## Your task
Using the passage on wealth distribution below, please explain in one to three sentences why it is not necessary to show that the theoretically derived distribution exactly fits the Pareto distribution.

## Exercise passage
----------
We should also mention another problem with their approach, which is more fundamental. It is the fact that the actual distribution based on empirical data can only be approximated by the Pareto distribution. Therefore, we do not need to show that the distribution theoretically derived exactly fits the Pareto distribution. In this sense, the kinetic-wealth-exchange-model seems to hope too much.

In this note, we take into account all fundamental elements of economics and consider the possibility of generating a distribution of wealth that can be approximated by the Pareto distribution. We show its possibility by using an overlapping generation model with a Cobb-Douglas utility function, which actually provides us with a suitable framework for our purpose.

The overlapping generation model was first analytically developed by Samuelson [9] and thereafter this model has been used in various issues like national debt [10] , bonds [11] , monetary policy [12] , bequest [13] , generation accounting [14] , social security [15] , asset price [16] and so on (for the comprehensive textbook, see MaCandless and Wallace [17] ). This model enables us to analyze an agent’s intertemporal decision making by decomposing the time span into two periods, namely a young period and an old period. It is assumed that a certain number of people are born in every period, so that a young and an old generations are always overlapped in each period. Another important feature of this model is the working of price mechanism through time in which prices in different periods are interrelated, so that we have a general equilibrium as a result.
----------
## Dataset section
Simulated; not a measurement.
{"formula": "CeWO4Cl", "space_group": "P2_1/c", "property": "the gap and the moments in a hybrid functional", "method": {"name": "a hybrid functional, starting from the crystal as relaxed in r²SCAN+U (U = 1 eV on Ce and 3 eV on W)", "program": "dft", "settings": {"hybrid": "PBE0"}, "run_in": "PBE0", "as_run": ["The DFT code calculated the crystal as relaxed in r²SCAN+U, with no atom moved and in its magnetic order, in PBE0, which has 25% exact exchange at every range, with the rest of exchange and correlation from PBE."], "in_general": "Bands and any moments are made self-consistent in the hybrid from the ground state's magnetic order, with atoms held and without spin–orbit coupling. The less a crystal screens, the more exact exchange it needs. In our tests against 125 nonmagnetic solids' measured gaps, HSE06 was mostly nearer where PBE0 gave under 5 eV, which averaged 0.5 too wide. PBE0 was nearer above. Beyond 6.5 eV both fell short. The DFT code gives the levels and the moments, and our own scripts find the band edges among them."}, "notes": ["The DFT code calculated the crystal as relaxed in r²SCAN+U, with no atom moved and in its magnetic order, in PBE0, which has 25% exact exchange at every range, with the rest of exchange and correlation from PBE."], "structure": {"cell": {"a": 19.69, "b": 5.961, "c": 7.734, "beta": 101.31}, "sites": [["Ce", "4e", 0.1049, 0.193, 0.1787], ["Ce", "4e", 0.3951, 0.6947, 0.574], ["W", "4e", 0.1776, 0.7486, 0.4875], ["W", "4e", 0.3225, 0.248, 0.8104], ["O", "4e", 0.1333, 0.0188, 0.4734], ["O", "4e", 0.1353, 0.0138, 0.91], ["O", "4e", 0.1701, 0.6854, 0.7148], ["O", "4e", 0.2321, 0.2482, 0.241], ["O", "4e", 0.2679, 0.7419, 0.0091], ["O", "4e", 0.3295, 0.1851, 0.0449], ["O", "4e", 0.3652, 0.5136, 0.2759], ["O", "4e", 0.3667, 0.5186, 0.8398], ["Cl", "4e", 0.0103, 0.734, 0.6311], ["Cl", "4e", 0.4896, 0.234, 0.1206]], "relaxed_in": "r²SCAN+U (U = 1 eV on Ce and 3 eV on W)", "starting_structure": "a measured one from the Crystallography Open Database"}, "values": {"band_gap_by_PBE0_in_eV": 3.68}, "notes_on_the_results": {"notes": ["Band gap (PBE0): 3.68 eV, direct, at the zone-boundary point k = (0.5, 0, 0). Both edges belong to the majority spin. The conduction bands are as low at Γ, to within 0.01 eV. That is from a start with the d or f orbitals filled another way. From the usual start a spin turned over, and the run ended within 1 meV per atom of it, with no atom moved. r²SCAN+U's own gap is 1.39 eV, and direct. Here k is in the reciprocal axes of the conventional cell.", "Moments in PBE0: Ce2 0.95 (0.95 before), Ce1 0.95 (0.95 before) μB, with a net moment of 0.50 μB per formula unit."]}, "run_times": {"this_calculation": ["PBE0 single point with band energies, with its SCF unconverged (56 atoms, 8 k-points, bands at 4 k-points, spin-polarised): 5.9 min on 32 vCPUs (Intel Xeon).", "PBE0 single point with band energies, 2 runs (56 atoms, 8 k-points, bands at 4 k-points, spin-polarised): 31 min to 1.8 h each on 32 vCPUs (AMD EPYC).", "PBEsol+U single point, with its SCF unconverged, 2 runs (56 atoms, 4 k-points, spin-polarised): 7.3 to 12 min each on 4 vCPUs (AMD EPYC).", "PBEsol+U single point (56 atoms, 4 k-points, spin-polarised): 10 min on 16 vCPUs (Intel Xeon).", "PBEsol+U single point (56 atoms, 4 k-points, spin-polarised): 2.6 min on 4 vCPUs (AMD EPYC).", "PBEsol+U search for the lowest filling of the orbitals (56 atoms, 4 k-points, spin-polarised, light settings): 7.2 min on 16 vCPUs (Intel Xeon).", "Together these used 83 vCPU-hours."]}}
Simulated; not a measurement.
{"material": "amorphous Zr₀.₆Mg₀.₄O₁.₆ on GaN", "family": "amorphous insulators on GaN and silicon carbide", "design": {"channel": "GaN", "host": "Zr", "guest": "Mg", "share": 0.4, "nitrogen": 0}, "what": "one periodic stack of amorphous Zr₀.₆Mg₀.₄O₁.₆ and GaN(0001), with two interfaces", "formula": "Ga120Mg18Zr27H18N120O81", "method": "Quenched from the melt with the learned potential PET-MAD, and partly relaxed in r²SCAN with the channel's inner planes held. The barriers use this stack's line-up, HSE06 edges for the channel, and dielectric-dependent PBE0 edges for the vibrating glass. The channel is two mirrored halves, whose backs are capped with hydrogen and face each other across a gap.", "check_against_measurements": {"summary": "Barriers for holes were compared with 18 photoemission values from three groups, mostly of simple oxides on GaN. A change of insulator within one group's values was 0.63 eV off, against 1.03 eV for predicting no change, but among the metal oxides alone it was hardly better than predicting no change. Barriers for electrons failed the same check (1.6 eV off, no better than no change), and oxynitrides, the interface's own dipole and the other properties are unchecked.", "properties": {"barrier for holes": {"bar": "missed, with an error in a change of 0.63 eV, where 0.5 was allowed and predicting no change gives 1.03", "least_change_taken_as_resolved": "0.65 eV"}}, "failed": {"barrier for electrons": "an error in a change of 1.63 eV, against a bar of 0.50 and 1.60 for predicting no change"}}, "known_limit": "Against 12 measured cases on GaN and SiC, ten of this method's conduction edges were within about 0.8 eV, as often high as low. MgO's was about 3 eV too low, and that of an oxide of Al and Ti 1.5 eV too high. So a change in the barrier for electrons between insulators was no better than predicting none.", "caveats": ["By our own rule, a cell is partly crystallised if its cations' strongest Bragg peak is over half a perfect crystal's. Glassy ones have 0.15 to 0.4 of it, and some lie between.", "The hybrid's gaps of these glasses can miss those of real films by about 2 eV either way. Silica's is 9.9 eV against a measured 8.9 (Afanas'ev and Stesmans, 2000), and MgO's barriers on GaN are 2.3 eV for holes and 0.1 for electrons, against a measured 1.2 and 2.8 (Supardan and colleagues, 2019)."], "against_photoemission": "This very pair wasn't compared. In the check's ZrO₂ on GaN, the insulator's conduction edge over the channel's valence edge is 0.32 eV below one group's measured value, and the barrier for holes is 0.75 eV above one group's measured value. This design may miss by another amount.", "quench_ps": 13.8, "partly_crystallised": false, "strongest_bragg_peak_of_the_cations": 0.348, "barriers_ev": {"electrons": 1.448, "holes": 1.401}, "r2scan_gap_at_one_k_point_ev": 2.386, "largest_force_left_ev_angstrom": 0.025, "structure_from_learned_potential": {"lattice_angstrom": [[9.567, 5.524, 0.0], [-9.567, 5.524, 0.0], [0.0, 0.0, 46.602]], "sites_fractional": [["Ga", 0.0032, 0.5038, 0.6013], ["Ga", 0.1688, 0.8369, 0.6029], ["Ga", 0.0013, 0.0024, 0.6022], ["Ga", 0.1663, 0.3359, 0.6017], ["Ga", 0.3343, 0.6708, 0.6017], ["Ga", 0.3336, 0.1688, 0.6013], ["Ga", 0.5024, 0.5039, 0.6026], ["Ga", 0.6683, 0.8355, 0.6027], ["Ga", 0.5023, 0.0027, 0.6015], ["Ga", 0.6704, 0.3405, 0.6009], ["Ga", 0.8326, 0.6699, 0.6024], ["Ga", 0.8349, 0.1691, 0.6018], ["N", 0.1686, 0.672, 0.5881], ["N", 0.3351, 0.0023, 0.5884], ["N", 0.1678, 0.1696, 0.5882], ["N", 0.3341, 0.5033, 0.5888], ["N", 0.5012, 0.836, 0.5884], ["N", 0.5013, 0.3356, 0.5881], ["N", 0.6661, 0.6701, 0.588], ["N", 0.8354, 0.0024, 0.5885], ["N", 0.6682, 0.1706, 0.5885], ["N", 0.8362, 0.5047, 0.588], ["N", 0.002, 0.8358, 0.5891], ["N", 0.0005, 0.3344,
----------
## Finished task
The actual distribution based on empirical data can only be approximated by the Pareto distribution. An exact fit between the theoretically derived distribution and the Pareto distribution therefore does not need to be shown.